Luis Guzmán also pops up for a paycheck - I mean, a supporting role - and brings his usual likable “Hey, I know that guy!” energy. Honestly, he could’ve played the villain, the neighbor, or the bartender, and it all would've worked.


There is one absolutely killer moment in this otherwise so-so tale: the final battle. It’s like the movie realized it was on life support and yanked out the IV to go out with a bang. Kevin James - yes, that Kevin James - unleashes a beatdown that, while not Bourne-level choreography, is surprisingly gritty. Blood, bullets, hand-to-hand brawling - it’s the kind of climax that almost makes you forget how slow the first hour was.


Almost.


Let’s talk dialogue. Most of it is as forgettable as microwave pizza, but one line sparkled like a diamond in a pile of broken glass:


Henry Hayes: “Is Dad John Wick?”

Siohbán Hayes: “I think our dad married John Wick.”


That line alone deserves its own spin-off. Or a T-shirt.


But here’s the problem: Guns Up is a slow burn, and I mean molasses-on-a-winter-day slow. The kind of pacing that makes you check the runtime more often than your pulse during a meditation app. The film flirts with style and substance, but never fully commits to either. And while the characters are serviceable, you’ll likely forget who did what the minute the credits roll - kind of like trying to remember your cousin’s wedding playlist three months later.

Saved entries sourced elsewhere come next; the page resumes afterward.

Computed values

When La3Pd [Cmcm] is calculated with OFR2, the density of electronic states g(E) within roughly 0.4 eV on either side of the Fermi level is 1.361 states/eV per atom.

When the (110) Nb$_3$In surface [P4/mmm, #123] (7.2 Å slab) is calculated with r2SCAN, the electron work function is 4.60 eV.

We ran PET-OMat-S+D3(BJ) (machine-learned potential) on a sheet of HfS2 [R-3m] (4 layers) and found that its cleaving energy is 0.43 J m-2.

When Li$_\text{Pd}$ in Sc$_2$RhPd [P4/mmm, #123] (1-in-8 replacement) is calculated with HSE03, the density of electronic states g(E) within roughly 0.4 eV on either side of the Fermi level is 0.469 states/eV per atom.

When the (001) surface of Rh2Sn [Pnma] (16.0 Å film) is calculated with PBEsol, the electron work function is 4.65 eV.

When Al$_\text{Ge}$ (site 2 of 2) in SnGeTe$_2$ [Pm, #6] (1-in-8 replacement) is calculated with HSE06, the calculated HOMO-LUMO gap is 0.000 eV.

We ran mBEEF on Sn$_\text{Nb}$ in Nb$_4$N$_5$ [I4/m, #87] (1-in-16 replacement) and found that its density of electronic states g(E) within roughly 0.4 eV on either side of the Fermi level is 0.201 states/eV per atom.

We ran MS0 on In$_\text{Au}$ in Pt$_3$Au [P4/mmm, #123] (doped with 12.5% indium) and found that its density of electronic states g(E) within roughly 0.4 eV on either side of the Fermi level is 1.125 states/eV per atom.

We ran LDA on Bi$_\text{Pb}$ in Tl$_2$Pb$_2$Se$_3$ [P$\bar{1}$, #2] (1-in-8 replacement) (remark: doubtful: it includes the strain energy of another functional's geometry) and found that its substitution energy E$_{sub}$ is 0.71 eV.

When the (100) ZrNbSb surface [Pnma, #62] (14.7 Å slab) is calculated with MACE-MPA-0 (machine-learned potential), the surface energy σ is 1.86 J m-2.

When neutral Ge$_\text{i}$ in Ba$_5$Ge$_2$Bi [I4/mcm, #140] (supercell size: 32 atoms) is calculated with r2SCAN, the density of electronic states g(E) within roughly 0.4 eV on either side of the Fermi level is 0.414 states/eV per atom.

We ran HSEsol on the (100) surface of LaNi2SnP [P4/nmm] (10.6 Å film) and found that its electron work function is 3.84 eV.

We ran r2SCAN+rVV10+SOC on the (0001) Pt$_3$Pd$_2$Zn$_4$ surface [P$\bar{3}$m1, #164] (8.0 Å slab) and found that its electron work function is 5.05 eV.

When Zn$_\text{Cd}$ (site 1 of 3) in Cd$_3$Hg$_5$Se$_8$ [Pm, #6] (1-in-6 replacement) is calculated with r2SCAN+D4, the substitution energy E$_{sub}$ is -0.07 eV.

When the (10$\bar{1}$1) Mn$_2$ZnO$_6$ surface [P$\bar{3}$1m, #162] (11.9 Å slab) is calculated with PBEsol, the mean nearest-neighbour (NN) spacing is 1.793 Å, the separation of the film's two opposite outermost atomic planes is 11.25 Å and the shortest interatomic distance d$_{min}$ is 1.617 Å.

We ran PBEsol on Ti$_5$Ru$_4$Rh [P4/mmm, #123] and found that its density of electronic states g(E) within roughly 0.2 eV on either side of the Fermi level is 0.400 states/eV per atom.

We ran r2SCAN on the (0001) surface of Au2CuZn4 [R-3m] (20.4 Å film) (remark: doubtful) and found that its electron work function is 4.25 eV.

When Ti$_\text{Nb}$ in K$_2$TaNbO$_6$ [Cm, #8] (1-in-4 replacement) is calculated with PBEsol (remark: doubtful), the total spin moment m$_s$ of the cell is 0.439 Bohr magnetons and the largest single-site spin moment (m$_{max}$) is 0.039 Bohr magnetons.

When neutral Y$_\text{Cu}$ in Mg$_{11}$YCu [C2/m, #12] (supercell size: 52 atoms) is calculated with r2SCAN, the average nearest-neighbor outward relaxation at the defect site is 0.198 Å and the maximum change in position of a host atom is 0.251 Å.

We ran PBEsol on LaCuO$_3$ [Pbcm, #57] and found that its volume per atom is 13.6 Å^3/atom. When LaCuO3 (P4/mmm) is measured, the volume is 11.59 Å³/atom (diffraction).

When Cr3Si-type V$_3$Ni is calculated with HSE06, the density of electronic states g(E) within roughly 0.4 eV on either side of the Fermi level is 0.847 states/eV per atom.

When Ge$_2$C [I$\bar{4}$m2, #119] is calculated with r2SCAN, the heat of formation is 0.52 eV/atom.

When I substituting for Se (site 3 of 3) in Tl2SiSe3 [P-1] (5.56% I) is calculated with HSE06, the calculated HOMO-LUMO gap is 1.269 eV, the total spin moment m$_s$ of the cell is 1 Bohr magnetons and the largest single-site spin moment (m$_{max}$) is 0.247 Bohr magnetons.

When Lu$_\text{Ba}$ in double perovskite Ba$_2$CdReO$_6$ (1-in-8 replacement) is calculated with r2SCAN, the density of electronic states g(E) within roughly 0.4 eV on either side of the Fermi level is 0.333 states/eV per atom, the near-E$_F$ spin polarization is 96.25 %, the total spin moment m$_s$ of the cell is 5 Bohr magnetons and the largest single-site spin moment (m$_{max}$) is 0.675 Bohr magnetons.

When the (100) YZrAs surface [P4/nmm, #129] (8.1 Å slab) is calculated with PBEsol, the density of electronic states g(E) within roughly 0.2 eV on either side of the Fermi level is 1.213 states/eV per atom.

We ran r2SCAN+rVV10 on Co$_\text{Fe}$ in fcc iron (doped with 6.25% cobalt) and found that its density of electronic states g(E) within roughly 0.4 eV on either side of the Fermi level is 0.864 states/eV per atom, its near-E$_F$ spin polarization is -70.11 %, its total spin moment m$_s$ of the cell is 43.94 Bohr magnetons and its largest single-site spin moment (m$_{max}$) is 2.912 Bohr magnetons.

We ran PBEsol+DMFT on the (010) WMoGe$_4$ surface [Cmmm, #65] (4.1 Å slab) and found that its calculated E$_g$ is 0.00 eV.

We ran MS-B86bl on the (110) Sn$_3$Se$_4$ surface [C2/m, #12] (7.6 Å slab) and found that its electron affinity is 4.37 eV.

We ran DD-RSH-CAM+SOC on Hf$_\text{Ti}$ (site 1 of 3) in Ti$_5$Pt$_5$Ge$_2$Si$_3$ [Imm2, #44] (doped with 10% hafnium) and found that its calculated widest gap in the density of states around E$_F$ is 1.407 eV and its calculated HOMO-LUMO gap is 1.407 eV.

We ran GFN1-xTB (tight binding) on Al$_2$Ga$_2$NPAs$_2$ [C2, #5] and found that its volume per atom is 19.4 Å^3/atom.

When the (111) Mg$_6$Si$_2$N surface [Fm$\bar{3}$m, #225] (19.5 Å slab) is calculated with r2SCAN, the mean nearest-neighbour (NN) spacing is 2.277 Å, the separation of the film's two opposite outermost atomic planes is 17.23 Å and the shortest interatomic distance d$_{min}$ is 2.062 Å.

We ran PBEsol on the (100) surface of GdAlO3 perovskite [Pnma] (5.3 Å film) and found that its surface energy σ is 1.46 J m-2.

It’s not a bad movie. It’s just aggressively average. Like store-brand cereal with a cool box. The ingredients are there - mob tension, flawed hero, family stakes, shootouts, and kitchen-based violence - but the final product is more “binge while folding laundry” than “cancel plans to watch.”

Final Verdict:


6.0/10

Not quite a hit, not quite a miss—Guns Up is the kind of movie that takes aim, fires, and grazes the target. It won’t go down as a classic, but it might land on your “eh, why not?” watchlist when the chips are gone and the couch is comfy.